I’m Freezing: Berlin And The Winter Of 1940

/I’m Freezing: Berlin And The Winter Of 1940

I’m Freezing: Berlin And The Winter Of 1940

We don’t get hot water in our apartments any longer, except for two days each week if there happens to be enough coal in the basement to heat the water and the building, too. There usually isn’t.

From a diary entry of January 12, 1940 in Berlin Embassy, by William Russell. The author was a clerk in the US Consulate in Berlin in the last several years before the war. Like so many others, he often wrote in his diary about the terrible cold in Berlin. The winter of 1940 was the worst in twenty-five years.

But this was Germany and cold winters are hardly unusual. Normally the Germans would not have been flummoxed. But this was the Third Reich and there were shortages of everything and this compounded the difficulties presented by nature. Trucks to haul coal from coal yards to apartment buildings were in short supply because many had been seized by the Wehrmacht – which had an astounding shortage of trucks. But even if trucks had been available to haul coal, gasoline was not available. And even had gasoline been available, fewer men were available to load and drive coal trucks because so many men had been drafted into the Wehrmacht. Of course, the biggest problem was the shortage of coal for civilians since industry and the military had first call.

The city government of Berlin finally gave citizens permission to go to the coal yards, which were located by rail points, and haul their own coal. Writes William Russell:

Baby carriages, children’s wagons, old suitcases, and gunny sacks were utilized to bring the lumps of coal from the railroad yards…

Wealthy people had an advantage over others. They checked into luxury hotels which normally had sufficient supplies of coal, particularly those hotels where foreign journalists lived. (And many lived in hotels.)

If one lived in an apartment house which had absolutely no coal and no staff to haul coal, then the residents had to take time off work every day and trek to the coal yards. This was required because none of the aforementioned ways to carry the fuel favored carrying large amounts of coal.

The very old and the very young, who had the most free time, had to make several trips to the coal yards each day. It got to be a common sight to see an old man of seventy-five or eighty years trudging along the streets with a heavy coal sack slung over his shoulder. Beside him usually walked a youngster pulling a toy wagon full of lumps of coal.

Families who had coal fired cooking stoves moved into their kitchens. Using bits of wood and scavenged coal a family could usually keep the stove burning and keep the temperature in the kitchen at forty or fifty degrees. Since there was a scant supply of hot water, people didn’t bathe. Two large galvanized tin washtubs were set up in the US Embassy so that American employees of the embassy and consular service could bathe on a regular basis. One had to sign up a day or more in advance.
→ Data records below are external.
Calculated properties

PBEsol predicts that polar orthorhombic (Pca21) HfO2 with Sc on 6.25% of the cation sites and compensating vacancies on 1.56% of the O sites ((001) film, equibiaxial strain -2%, one SQS realization, cell contents Hf30Sc2O63) (remark: not checked against measurements) has a direction-averaged clamped-strain static permittivity of 20.7, an εzz^S (static, z along the film normal) of 22.0, a one third of the trace of the optical dielectric tensor of 5.11, an ε11^S (static, a = long axis) of 18.4, an ε22^S (static) of 21.7 and a static relative permittivity εr along the polar c-axis at constant strain of 22.0.
harmonic transition-state theory on r2SCAN+rVV10//rev-vdW-DF2 gives BH3* + F* → BH2* + HF* on Mo(110) predosed to 10.7 F per nm² (supercell area of 1.12 nm²) (remark: the same calculation in rev-vdW-DF2 missed its lab check on clean surfaces' barriers; the layer rearranges into a higher form than its reference, and a lower one may exist; the layer has a lower arrangement that the search missed) a log₁₀(k1/s⁻¹), forward step, per site with θ = 1 for each adsorbed reactant, T = 200 °C of -4.1, a log₁₀(k1/s⁻¹), forward step, per site with θ = 1 for each adsorbed reactant, T = 300 °C of -1.1 and a log₁₀(k1/s⁻¹), forward step, per site with θ = 1 for each adsorbed reactant, T = 400 °C of 1.1.
scalar-relativistic CCSD(T) predicts that an isolated pair of neutral Na and P atoms (lowest electronic state found, head-on collision, by centre-of-mass energy) (remark: not checked against measurements) has a distance of closest approach r0 at E = 1 eV of 1.952 Å, a distance of closest approach r0 at E = 3 eV of 1.759 Å, a distance of closest approach r0 at E = 10 eV of 1.409 Å, a distance of closest approach r0 at E = 30 eV of 1.076 Å, a distance of closest approach r0 at E = 100 eV of 0.793 Å and a distance of closest approach r0 at E = 300 eV of 0.586 Å.
r2SCAN+rVV10 gives a surface Hf atom (bonded to 6 O, and to I of the adsorbate; 3.1 Å below the adsorbate-free surface's top heavy atom) beside intact adsorbed HfI4 on amorphous HfO2 with 6.7 OH per nm² (coverage 0.84 per nm²) (remark: one small patch, and a learned potential made the glass) a shortest Hf–O bond length of 2.03 Å, a longest Hf–O bond of 2.22 Å and a Hf–I(ads) bond length of 3.34 Å.
r2SCAN+rVV10 on r2SCAN geometries predicts that amorphous SiO2 with one added Be atom (charge +2, Fermi level at the gap centre, ⟨lowest-energy site⟩ averaged over the simulation cells) (remark: not checked against measurements; a learned potential made the glass) has a solution energy with respect to elemental bulk Be of 0.94 eV and an E_sol (ref. free Be atom) of -2.94 eV.
scalar-relativistic LDA gives a pair of neutral Xe and Tl atoms in vacuum (ΔE = E_pair − ΣE_atom, lowest electronic state identified) (remark: not checked against measurements) an energy relative to the separated atoms at R = 0.9 Å of 591.4 eV, an energy relative to the separated atoms at R = 1 Å of 376.3 eV and an energy relative to the separated atoms at R = 1.1 Å of 242.7 eV.
HSE06 predicts that Cl_{i} in gallium phosphide (in the most stable geometry along its diffusion pathway) (remark: a rival form or path lies close; not checked against measurements) has a V_rel (q = +1, EF = VBM) of 24.1 Å3 and a relaxation volume in charge state +1 with the Fermi level at the conduction band minimum of 20.9 Å3.
r²SCAN predicts that tetragonal (P42/nmc) ZrO2 with Ge on 3.12% of the cation sites and uncompensated vacancies on 3.12% of the O sites (stress-free, one quasi-random Zr31GeO62 cell) (remark: not checked against measurements) has a computed VBM–CBM gap (counting any defect levels) of 1.55 eV.
RPBE on r2SCAN geometries predicts that Cu on N's site in MoN [Pnma] (rich limits set by the pure elements or spontaneous vacancies, ignoring other compounds) (remark: not checked against measurements; the perfect host can distort, which makes this less sure) has a heat of solution of bulk copper at the Mo-rich limit of 3.59 eV and a heat of solution of bulk copper at the N-rich limit of 4.03 eV.
DD-r2SCAN predicts that Ti_{i} in 4H-silicon carbide (N↑ − N↓ equivalent to 2 μB at q = +2 and 3 μB at q = +1) (remark: such values missed their lab check) has a reorganization energy in charge state +2, from the optimized geometry of charge state +1 of 0.37 eV, a Huang–Rhys S of the final charge state +2 after a vertical transition at the geometry of charge state +1 of 5.2, a 1D effective phonon energy ħΩ, charge +2, +2/+1 CCD of 62 meV, a reorganization energy in charge state +1, from the optimized geometry of charge state +2 of 0.34 eV, a Huang–Rhys S of the final charge state +1 after a vertical transition at the geometry of charge state +2 of 4.9 and a 1D effective phonon energy ħΩ, charge +1, +2/+1 CCD of 61 meV.
HSE06 gives Nb_{Sn} in alpha-tin monoxide (remark: this method missed its lab check) a lowest stable net charge of 0.00 e.
r²SCAN predicts that wurtzite-structure Al0.67Sc0.33N with 16.7% of its cation sites occupied by Ga ((0001) film, equibiaxial strain 0%, one SQS realization, cell contents Al24Sc16Ga8N48) (remark: the same calculation in r2SCAN+rVV10 missed its lab check) has a high-frequency dielectric constant perpendicular to the c axis of 5.14 and an ion-clamped dielectric constant parallel to c of 5.37.
one-shot HSE06 on r2SCAN+rVV10 orbitals and geometries predicts that a vacuum-separated ZrO2 (111) slab containing 2 cation planes and constructed from the cubic structure (space group Fm-3m) (uncovered surfaces, symmetry kept fixed) (remark: not checked against measurements; keeps its phase only while its symmetry is held; the k-mesh can miss a band edge) has an E_vac − E_VBM averaged over both surfaces of 7.96 eV, an electron affinity χ (two-surface average) of 2.29 eV and a computed VBM–CBM gap (counting any surface states) of 5.67 eV.
r2SCAN-D4//rev-vdW-DF2 predicts that solid Zr(C7H7)(C5H5) (C7H7 has SMILES C1=CC=C[CH-]C=C1) (molecular solid, space group: Pnma, formula units per primitive cell: 4) (remark: the same calculation in rev-vdW-DF2 missed its lab check on differences between like compounds) has a ΔE_sub (static, no vibrations) of 95.2 kJ/mol, a molar sublimation enthalpy Δ_subH_m(298 K) of 89.2 kJ/mol and a D4 term of the sublimation energy excluding zero-point and thermal effects of 52.3 kJ/mol.
HSE06 on r2SCAN+rVV10 geometries predicts that Ge-doped polar orthorhombic (Pca2_1) ZrO2 with Ge on 3.12% of the cation sites and uncompensated vacancies on 1.56% of the O sites (all stresses relaxed to zero, one SQS model Zr31GeO63, homogeneous (not domain-wall) switching with polar and spacer layers swapped) (remark: the band's highest image may be no saddle) has a computed VBM–CBM gap (at the transition state) of 3.65 eV.
rev-vdW-DF2 predicts that an ordered monolayer of the phosphonic acid C12H11O3P (R-PO(OH)2 → RPO3H* + ½ H2, R = biphenyl-4-yl) on bare Cu(100) (4.51 molecules per nm², 2 per cell) (remark: not checked against measurements) has a reaction energy per molecule relative to the uncoated surface and gas-phase molecules (negative = favorable) of -2.31 eV, a reaction energy per unit area relative to the uncoated surface and gas-phase molecules (negative = favorable) of -10.4 eV/nm² and a work function of the unfunctionalized surface of 4.81 eV.
LAK on r2SCAN geometries gives InGaZnO4:Si (R3m, 11.1% substitution on the Ga site, [Si] = 1.4×10²¹ cm⁻³) (Ga and Zn ordered into separate layers, periodic impurities in the neutral charge state, lattice vectors from r2SCAN before doping, SOC off) (remark: not checked against measurements) a no. of mobile electrons per dopant atom of 1.
r2SCAN on r2SCAN+rVV10 geometries predicts that intact adsorbed ZrBr4 on hydroxyl-covered (0001) face of alpha-Al2O3 bearing 15.3 bridged OH groups per square nanometre (adsorbed at a surface density of 0.73 × 10¹⁴ per cm²) has a vacuum level with the adsorbate relative to that of the adsorbate-free surface of 2.05 eV.
r²SCAN gives an O atom (bonded to 2 Ga and 1 Zn; 2.69 Å from the defect) at interstitial H (charge -1; as H on metal; nearest metals In at 1.8 Å, Ga at 2.3 Å, Ga at 2.7 Å, Zn at 2.8 Å and Zn at 3.0 Å) in amorphous indium gallium zinc oxide with an atomic ratio of In:Ga:Zn = 4:2:3 (remark: not checked against measurements; a learned potential made the glass; usually not the lowest form at this charge; without the cell's charged background, about 0.2 eV higher per unit of positive charge; with the core hole its sign may differ) an initial-state oxygen 1s core-electron binding energy minus its mean value in the film without defects of 0.31 eV and a ΔEB(O 1s, initial state) with respect to the same site in the defect-free cell of -0.10 eV.
ωB97M-V//ωB97X-D3(BJ) predicts that the gas-phase fragmentation [RuH2]⁺ (rearranged structure) → [RuH]⁺ + H (remark: not checked against measurements; a ground state's spin is unsure) has a reaction energy for dissociation at 0 K of 3.53 eV.
rev-vdW-DF2 predicts that surface-bound MoO2(NH)Br on (001)-oriented, Mo/N-terminated beta-phase Mo2N (remark: the program warned about an electronic state) has a net Bader charge of the adsorbate of -1.72 e, a work function shift on adsorption at 1 adsorbate per 1.08 nm² of 0.37 eV and a largest harmonic frequency of the adsorbed species of 3404 cm-1.
LAK on r2SCAN geometries gives an In atom (with a share of the trapped electrons; neighbours O at 2.15 and 2.26 Å; nearest metal Ga at 2.87 Å; 3.63 Å from the defect) at an O vacancy holding one H (charge -1; as H on metal; the missing O was bonded to 3 In; nearest metals In at 1.6 Å, In at 2.1 Å, Ga at 3.1 Å, In at 3.5 Å and In at 3.6 Å) in amorphous In-Ga oxide (In:Ga = 1:1) (remark: such values missed their lab check, which had only other elements; a learned potential made the glass; it may ionize in a larger cell; metals trap two of the electrons, and in HSE06 such forms are almost never as stable as charge +1) an indium-115 quadrupolar coupling C_Q of -392 MHz and an asymmetry parameter η of the electric field gradient tensor of 0.65.
PBE0-D3(BJ)//ωB97X-D3(BJ) gives the gas-phase dissociation Ag(NH3) → Ag + NH3 (remark: not checked against measurements) a BDE(0 K) of 0.24 eV.
HSE06 on r2SCAN geometries predicts that an O atom (bonded to 2 In, 1 Ga and 1 Zn; 2.93 Å from the defect) at an O vacancy holding one H (charge -1; as H on metal; the missing O was bonded to 1 In, 1 Ga and 2 Zn; nearest metals Zn at 2.1 Å, In at 2.3 Å, Zn at 2.3 Å, Ga at 2.5 Å and Ga at 3.4 Å) in amorphous In-Ga-Zn oxide (In:Ga:Zn = 1:1:2) (remark: such values missed their lab check; a learned potential made the glass; metals trap two of the electrons, and in HSE06 such forms are almost never as stable as charge +1; includes a lasting rearrangement of the glass) has a ¹⁷O quadrupolar coupling constant C_Q of -4.03 MHz.
scalar-relativistic r2SCAN predicts that a pair of neutral Sc and Kr atoms in vacuum (most stable electronic state found, plus sign indicates excess positive charge on the Kr side) has an electric dipole moment at an internuclear distance of 0.6 Å of 1.41 D, an electric dipole moment at an internuclear distance of 0.7 Å of 1.96 D, an electric dipole moment at an internuclear distance of 0.8 Å of 0.26 D, an electric dipole moment at an internuclear distance of 0.9 Å of 1.18 D, an electric dipole moment at an internuclear distance of 1 Å of 0.61 D and an electric dipole moment at an internuclear distance of 1.1 Å of 0.87 D.
r2SCAN ΔSCF on r2SCAN+rVV10 geometries gives an Al atom (bonded to O and 2 C, and to 2 Ir of the surface) of intact adsorbed AlMe2(OiPr) on bare Ir(111) (coverage 0.98 per nm²) (remark: not checked against measurements; partly dissociated, with a bond stretched by over 18%) a core-level Al 2p3/2 binding-energy shift (relative to Al bonded to O and 2 C in gaseous AlMe2(OiPr), after adding the adsorbate-free surface's work function) of -0.99 eV, an initial-state part of the Al 2p3/2 shift (relative to Al bonded to O and 2 C in gaseous AlMe2(OiPr), after adding the adsorbate-free surface's work function) of 1.75 eV and a final-state (screening) part of the Al 2p3/2 shift (relative to Al bonded to O and 2 C in gaseous AlMe2(OiPr), after adding the adsorbate-free surface's work function) of -2.74 eV.
ωB97X-D3(BJ) predicts that gaseous Ta(vinyl)F4⁺ (doublet, cation of: tetrafluoro(vinyl)tantalum) has a zero-point energy EZP of 1.324 eV.
PBEsol gives polar orthorhombic (Pca21) HfO2 with Sr on 3.12% of the cation sites and compensating vacancies on 1.56% of the O sites (zero stress, single Hf31SrO63 SQS, single domain, axis 1 ∥ long axis, axis 3 ∥ P (fluorite reference)) (remark: not checked against measurements) an elastic constant C44 of 87 GPa, an elastic constant C55 of 84 GPa and an elastic constant C66 of 120 GPa.
transition-state theory on optB88-vdW//r2SCAN+rVV10 predicts that the reaction [C4H9S]* + Ru(dmbd)(CO)3 → [C4H9S]Ru(dmbd)(CO)2* + CO (Ru(dmbd)(CO)3 = tricarbonyl(2,3-dimethylbutadiene)ruthenium) at a full inhibitor layer of butanethiol (bound by BuSH → C4H9S* + ½ H2; 5.7 per nm²) on bare Ru(0001) slab (lateral cell area 1.57 nm², under 10 Pa of gas) (remark: not checked against measurements; from a constrained structure, not a true saddle; the final products' energy is unknown; with estimated vibrations) has a log10(net TOF / s⁻¹) at 150 °C, without competing reactions of -73.8, a log10(net TOF / s⁻¹) at 250 °C, without competing reactions of -60.2 and a log10(net TOF / s⁻¹) at 350 °C, without competing reactions of -51.0.
ωB97M-V//ωB97X-D3(BJ) gives the gas-phase dissociation Ru(CO)(PMe3)⁺ → Ru(PMe3) + CO⁺ (remark: not checked against measurements; far from the other functionals) a reaction energy for dissociation at 0 K of 10.38 eV.
HSE06-D3(BJ)//r2SCAN+rVV10 with a ωB97M-V cluster correction predicts that the etch step (*O)2Si(OH)2 + HCOOH(g) → (*O)Si(OCHO)(OH)2 + *OH (HCOOH breaking the Si-O back bond; once the site has reacted with 1 H2O) on SiO2(101) surface in the α-cristobalite phase with a silanol number of 4.9 OH/nm² (single silanols) (cell area 1.63 nm²) (remark: r2SCAN+rVV10 missed its lab check on barriers) has an Ea (from the adsorbed state) of 1.41 eV, an E(TS) − E(separated reactants) of 0.57 eV and a reverse barrier of 0.55 eV.
r2SCAN with HSE06 band edges + a hydrogenic model with r2SCAN's band mass gives Se_{As} in aluminum arsenide (dopant-favourable growth limit, (Δμ_Se, Δμ_As) = (-1.68, -1.25) eV with respect to the elements) (remark: not checked against measurements) an E_form at the VBM (q = 0) of 1.06 eV.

Long distance trains were no longer heated. Neither were tramcars or subway cars or S-Bahn cars. (The S-Bahn was similar to the “The EL” in New York City (ELevated railroad). Much of this was torn down in Manhattan in the 1930s and the scrap iron and steel sold to the Japanese. My late father used to say he rode the EL as a child and then the Japanese shot it all back at him in World War Two.)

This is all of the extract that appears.